• Task instructions: Scan the entries for the word "effective" and return every line that has it.

• The data:
Crystal, System, Theory, Remark, "Activation energy of the defect's diffusivity (charge +1, 100 to 400 °C) [eV]"
interstitial H in amorphous InGaZnO4, mean over samples, HSE06 (relaxed in HSE06) + transition-state theory with r²SCAN prefactors, "a learned potential made the glass; the activation energy is too high, to judge by measurements", 1.31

## β-LiAl
PBEsol results
D(E) averaged from about 0.2 eV below to about 0.2 eV above E_F: 0.194 states/eV per atom
mean Fermi velocity ⟨v_F⟩: 5.353 10⁵ m/s

## ordered Cd0.5Zn0.5Ga2O4 (space group F-43m), -3.6% biaxial strain in the (110) plane
GFN1-xTB (tight binding) results
atomic volume: 11.5 Å³/atom

## CaLaAuSi3 (space group Amm2)
r2SCAN results
heat of formation: -0.73 eV/atom

## ordered InSe0.5S0.5 (space group R3m)
SevenNet-l3i5+D3(BJ) (machine-learned potential) results
elastic stiffness coefficient c44: 8.04 GPa

## GeSi5C6 (space group P3m1), -3% biaxial strain in the (0001) plane
GFN1-xTB (tight binding) results
atomic volume: 10.9 Å³/atom

## SnSi2C3 (space group P3m1)
revTPSS results
atomic volume: 12.2 Å³/atom

## ordered PbS0.5Se0.5, sheet, +2% uniaxial strain along a shortest lattice vector
LDA results
remark: doubtful
ionisation energy: 4.57 eV

## ScYAl2O6 (space group R3)
mBJ results
remark: doubtful
electron band mass: 7.62 m_0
- YLuS3 (space group Cmcm): hybrid DFT (HSE06) lattice constant a 3.770 Å, lattice constant b 12.43 Å, lattice constant c 9.394 Å, density 5.433 g/cm³, mean distance to the nearest neighbour 2.661 Å, shortest distance between two atoms 2.627 Å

Simulation summary

hexagonal boron nitride, carbon dopant on a boron site (C$_\text{B}$) by HSE06 (remark: this method missed its lab check on levels) => emission linewidth at room temperature for hole capture by the 0 charge state 0.63 eV
amorphous oxide of In and Zn in the atomic ratio 1:1, O atom (of a hydroxyl; neighbours In at 2.12 Å (which has 5 O), In at 2.16 Å (5 O), Zn at 2.46 Å (5 O); H at 1.040 Å; 1.04 Å from the defect) at interstitial H (charge +1; as a hydroxyl; nearest metals Zn at 2.4 Å, In at 2.5 Å, Zn at 2.6 Å, In at 2.7 Å and Zn at 2.7 Å) by LAK with a full core hole on r2SCAN geometries (remark: such values missed their lab check; a learned potential made the glass; includes a lasting rearrangement of the glass) => oxygen K-edge absorption threshold shift ΔE relative to the same atom in the absence of the defect 1.63 eV, O K-edge XANES centroid shift (same atom, with defect minus without) 1.50 eV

PBE0-D3(BJ)/SMD//B3LYP-D4 gives the aqueous cleavage of the Si-C bond of SiF3-CH2CH2SiH3 (a cluster model of SiC or SiCO) by water (3 further explicit waters, in pure water, an alternative to the lowest path found, associative path) (remark: this method missed its lab check) a largest free energy barrier at 25 °C measured from the reactants or any preceding minimum of 143.9 kJ/mol.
* 4H-SiC (space group P63mc, No. 186), Se_C, 4H polytype, hexagonal (h) C site, charge +2, no free-carrier scattering, 1e20 defects/cm³: PBEsol (partly with r²SCAN force constants) + T-matrix and Boltzmann transport (remark: the same calculation in r2SCAN missed its lab check on dopants that give free carriers; the defect's scattering is probably a little low) average phonon-defect scattering rate at 2 THz due to force-constant changes only 0.070 ns⁻¹, average phonon-defect scattering rate at 3 THz due to force-constant changes only 0.37 ns⁻¹, average phonon-defect scattering rate at 4 THz due to force-constant changes only 1.3 ns⁻¹, average phonon-defect scattering rate at 6 THz due to force-constant changes only 13 ns⁻¹, average phonon-defect scattering rate at 8 THz due to force-constant changes only 120 ns⁻¹, average phonon-defect scattering rate at 12 THz due to force-constant changes only 56 ns⁻¹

{"compound": "Cs2RbFeF6", "space_group": "I4/m", "method": "HSE06", "magnetic moment per atom [μB per atom]": 0.50}
{"compound": "MnO6Sr2W", "space_group": "P2_1/c, No. 14", "system": "(100)-plane biaxial strain: +2.4%, cell clamped out of plane", "method": "PBEsol0", "remark": "not the ground state", "magnetic moment per atom [μB per atom]": 0.50}
{"compound": "Ag3Sc3Se8V", "space_group": "R-3m, No. 166", "method": "PBEsol+SOC", "magnetic moment per atom [μB per atom]": 0.08}
{"compound": "Fe2Sb3", "space_group": "R-3c, No. 167", "method": "PBEsol+SOC", "magnetic moment per atom [μB per atom]": 0.18}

crystal & space group & functional & calculated band gap [eV] & expt. \\
\hline
tetragonal Ca₂Sn₃Te₅ & I4/mmm, tetragonal & DFT-HSE06 & 0.72 & - \\
orthorhombic BaNbO₂N & Pma2, orthorhombic & DFT-HSE06 & 1.13 & BaNbO2N (alloy, Pm-3m): band gap 1.7 eV \\
tetragonal BaSrCa₂Sn₂ & P4mm, tetragonal & r2SCAN+rVV10 & 0.35 & - \\
trigonal TaPb₄Se₂ & P3̄m1, trigonal & r2SCAN+rVV10 & 0.00 & - \\
tetragonal ordered HgTe₀.₅S₀.₅ & I4̄2d, tetragonal & DFT-HSE06 & 0.00 & - \\
triclinic NaVMoO₆ & P1, triclinic & DFT-HSE06 & 3.32 & - \\
monoclinic RbNaSiO₃ & Pc, monoclinic & DFT-HSE06 & 5.69 & - \\
cubic Rb₂NaBiCl₆ & Fm3̄m, cubic & DFT-HSE06 & 4.71 & - \\
hexagonal Be₇P₂Se₄ & P6₃/mmc, hexagonal & DFT-HSE06 & 2.15 & - \\
orthorhombic BaZrO₂F₂ & Cmc2₁, orthorhombic & GW (G0W0 from r2SCAN) & 6.60 & - \\
cubic Rb₂SiF₆ & Fm3̄m, cubic & DFT-HSE06 & 9.80 & - \\
KYSiS4 & P21 & DFT-HSE06 & 3.87 & - \\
Crystal & Symmetry & Functional & Result \\
\hline
CdHgZn$_{2}$S$_{4}$ & P3m1 & Stillinger-Weber (force field) & volume 22.2 Å³ per atom \\
GeSnO4 & F-43m & PBE & computed smallest direct gap 1.832 eV \\
TaTiSi$_{2}$ & Cmmm & PBEsol & density of states within about 0.2 eV of the Fermi level 0.521 states/eV per atom; mean Fermi velocity 4.495 10⁵ m/s \\
pyrochlore Pb2Ta2O7 & Fd-3m & r2SCAN & computed band gap 1.82 eV \\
Computed values

| Compound | Symmetry | Case | Theory | Remark | Result |
|---|---|---|---|---|---|
| ScInN₂ | Pmn2₁ | - | DFT (PBEsol) | - | conduction-band effective mass 0.34 m0 |
| MgSnSbBi | R3m | - | DFT (PBEsol) | - | C13 23.01 GPa; C33 37.60 GPa; C44 8.13 GPa; polycrystalline Poisson's ratio ν (Hill average) 0.389; aggregate compressional wave velocity V_P 2.796 km/s; aggregate shear-wave velocity V_S 1.190 km/s |
| ScNb₂Al₄ | I4/mmm | - | SevenNet-0 (machine-learned potential) | - | C44 21.40 GPa; polycrystalline Poisson's ratio ν (Hill average) 0.390; aggregate compressional wave velocity V_P 5.764 km/s; aggregate shear-wave velocity V_S 2.452 km/s; elastic Debye temperature θ_D 314.4 K |
| Al₂In₂N₂PAs | P1 | - | r2SCAN+D3(BJ)-ATM+SOC | - | E_mix (ref. In₄N₂PAs and Al₄N₂PAs, both I-4) -15.62 meV/atom |
| ZrCd₂ | Fddd | - | HSE06 hybrid DFT | - | electronic DOS in a window of about ±0.2 eV centered on the Fermi energy 0.635 states/eV per atom |
| B₄P₃N | Imm2 | biaxial ε_∥ = +2%, (010) plane | GFN1-xTB (tight binding) | - | strain energy 21.48 meV/atom; average in-plane normal stress (+ tensile, − compressive) 11.64 GPa |
| Mn₃V₂O₈ | P-1 | - | vdW-DF-cx | doubtful | conduction-band effective mass 2.77 m0 |
| Ta₂SiGe₃ | C2 | - | LDA (VWN) | - | electronic DOS in a window of about ±0.2 eV centered on the Fermi energy 0.312 states/eV per atom |
| In₂SnTe₄S | P1 | - | DFT (PBEsol) | - | calculated band gap E_g 0.35 eV |
| TiCr₃N₄ | Pm-3m | - | DFT (PBEsol) | not the ground state | formation energy from the elements -0.85 eV per atom |
| CrRu | Pm-3m | - | r2SCAN meta-GGA | - | electronic DOS in a window of about ±0.4 eV centered on the Fermi energy 1.265 states/eV per atom; DOS spin polarization near E_F 85.24 %; ω_max(Γ) of the simulation cell 244.7 1/cm; highest spin moment of any atom 2.538 Bohr magnetons |
| Rb₄TeSe | P4/mmm | - | HSE06 hybrid DFT | - | lattice parameter a 5.867 Å; c-axis lattice parameter 8.341 Å; density ρ 3.171 g/cm3; mean NN distance 3.563 Å |
| ScIn3GaN5 | R3m | -0.75% biaxial strain in the (0001) plane | HSE06 hybrid DFT | - | calculated band gap E_g 1.46 eV |
| Ta₂V₃N₅ | P-6m2 | - | DFT (PBEsol) | - | bulk modulus B 351 GPa |
| NaRbTe | F-43m | - | DFT (PBEsol) | - | volume 41.7 Å³/atom |
| Sn₂Pb₂S₃Se | Cm | - | HLE17 | doubtful | reciprocal of the direction-averaged inverse hole effective mass 0.148 m0 |
| Ni₂AuCu₃ | P4/mmm | - | OFR2 | - | formation energy from the elements 0.05 eV per atom |
| CdAgZn | P-6m2 | - | r2SCAN meta-GGA | - | lowest zone-center optical phonon frequency (negative if imaginary) 13.53 1/cm |
| Cd₄ZnS₄Se | R3m | - | r2SCAN+D3(BJ) | - | reciprocal of the direction-averaged inverse hole effective mass 0.353 m0 |
| Zr₅ScC₃ | Cm | - | DFT (PBEsol) | - | aggregate compressional wave velocity V_P 6.086 km/s; aggregate shear-wave velocity V_S 3.521 km/s; elastic Debye temperature θ_D 454.0 K |
| InGa2AlSb4 | P3m1 | - | HSE06 hybrid DFT | - | density ρ 5.227 g/cm3; mean NN distance 2.685 Å; lattice parameter a 4.403 Å; c-axis lattice parameter 14.54 Å; average nearest-neighbor distance at the 4-coordinate Sb site 2.707 Å |
| LiNaAl2S4 | I-4 | - | WC | - | volume 21.3 Å³/atom |
| BaZrN₂ | P4/nmm | - | DFT (PBEsol) | without LO-TO splitting | highest-frequency Γ mode without LO–TO splitting 705 1/cm |
| Ta₃S₂ | I4/mmm | - | vdW-DF-cx | - | electronic DOS in a window of about ±0.2 eV centered on the Fermi energy 0.529 states/eV per atom |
Simulation summary

formula & case & theory & remark & result \\
\hline
Si_i (intralayer) in free-standing monolayer 2H-MoS₂ & - & hybrid DFT (HSE06) & the same atoms are lower as another defect; such sites, shapes and spins missed their lab check & distance from the Si atom to its nearest neighbour, S (charge +1) 2.13 Å; Bader charge of the Si atom (charge +1) 2.04 e; net spin moment (charge 0) 2 μB; distance from the Si atom to its nearest neighbour, S (charge 0) 2.12 Å; Bader charge of the Si atom (charge 0) 2.17 e; net spin moment (charge -1) 1 μB \\
hawleyite (cadmium monosulfide) & substitutional silicon impurity at the sulfur site & DD-RSH-CAM & - & distance from the Si atom to its nearest neighbour, S (charge +4) 2.18 Å; displacement of the Si atom from the lattice site (charge +4) 2.49 Å; distance from the Si atom to its nearest neighbour, S (charge +2) 2.18 Å; displacement of the Si atom from the lattice site (charge +2) 2.64 Å; distance from the Si atom to its nearest neighbour, Cd (charge 0) 2.56 Å; displacement of the Si atom from the lattice site (charge 0) 0.07 Å \\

First-principles data

Compound, Case, Method, Minimum Sc-Mo internuclear distance [angstrom], Sc solute Bader net charge [e], Extra boundary-normal displacement of the grains compared with the clean boundary (positive = expansion) [angstrom]
Sc at the Σ3 (111)[1-10] symmetric tilt grain boundary in bcc Mo, "substituting for Mo, 2.91 solute atoms per nm²", r2SCAN, 2.89, 1.46, 0.16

We ran HSE06 hybrid DFT on C9H11NO6S in P-1 and found that its calculated band gap is 3.1 eV. We ran HSE06 hybrid DFT on CsH5I2O6F4 in P21/c and found that its calculated smallest valence-to-conduction band separation at the same k-point is 5.44 eV, its calculated band gap with SOC is 5.32 eV and its calculated minimum vertical band gap in the presence of SOC is 5.32 eV. We ran r2SCAN meta-GGA on SrMg2Ga6 in Immm and found that its real permittivity ε′ at 633 nm is 6.4 and its optical dielectric constant (imaginary part, 633 nm) is 40. When CoIr in R-3m is calculated with r2SCAN meta-GGA, the ε2^inter(0.5 eV) is 116, the ε2^inter(0.75 eV) is 95, the ε2^inter(1 eV) is 69, the ε2^inter(1.25 eV) is 52, the ε2^inter(1.5 eV) is 45 and the ε2^inter(2 eV) is 31. When Mg4SnSb in P4/mmm is calculated with r2SCAN meta-GGA, the EFG Vzz (Mg) is -0.46 ×10²¹ V/m², the asymmetry parameter of the electric field gradient at Mg is 0.88, the Mg quadrupolar coupling constant CQ (absolute value) is 2.21 MHz, the Mg NQR frequency ν_NQR (highest line) is 0.597 MHz, the EFG Vzz (Sn) is 1.09 ×10²¹ V/m² and the asymmetry parameter of the electric field gradient at Sn is 0.00. When SrPdSn2Si in I4mm is calculated with r2SCAN meta-GGA, the modulus of rigidity (G) is 30.4 GPa, the Young's modulus E is 80.0 GPa, the Poisson's ratio is 0.32, the density ρ is 6.50 g/cc, the B is 72.0 GPa and the universal anisotropic index is 0.19. When MoMnCo in Imma is calculated with r2SCAN meta-GGA, the real permittivity ε′ at 633 nm is 4.1 and the optical dielectric constant (imaginary part, 633 nm) is 33. When AgPtScO4 in Imma is calculated with HSE06 hybrid DFT, the calculated smallest valence-to-conduction band separation at the same k-point is 2.49 eV, the calculated band gap with SOC is 2.44 eV and the calculated minimum vertical band gap in the presence of SOC is 2.53 eV. We ran r2SCAN meta-GGA on KCa12Si4O18(SO4)2F in R-3m and found that its O 2p orbital occupancy per atom is 5.2, its band center ε_2p − E_VBM of occupied O states is -2.54 eV, its F 2p orbital occupancy per atom is 5.8 and its band center ε_2p − E_VBM of occupied F states is -4.76 eV. When AlW4S8 in F-43m is calculated with r2SCAN meta-GGA, the Al 3p orbital occupancy per atom is 1.6, the W 5d orbital occupancy per atom is 4.9, the barycentre of the filled part of the W 5d band referenced to the Fermi energy is -3.26 eV, the S 3p orbital occupancy per atom is 4.5 and the barycentre of the filled part of the S 3p band referenced to the Fermi energy is -4.34 eV. We ran r2SCAN meta-GGA on K2PtTe3O12 in R-3m and found that its splitting of the top two valence bands is 0.00 eV. When TiTa2Ru3 in P4/mmm is calculated with r2SCAN meta-GGA, the average Bader volume of Ti is 9.1 Å3, the average Bader volume of Ta is 13.5 Å3 and the average Bader volume of Ru is 18.5 Å3.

• Finished task:
| ScInN₂ | Pmn2₁ | - | DFT (PBEsol) | - | conduction-band effective mass 0.34 m0 |
| Mn₃V₂O₈ | P-1 | - | vdW-DF-cx | doubtful | conduction-band effective mass 2.77 m0 |
| Sn₂Pb₂S₃Se | Cm | - | HLE17 | doubtful | reciprocal of the direction-averaged inverse hole effective mass 0.148 m0 |
| Cd₄ZnS₄Se | R3m | - | r2SCAN+D3(BJ) | - | reciprocal of the direction-averaged inverse hole effective mass 0.353 m0 |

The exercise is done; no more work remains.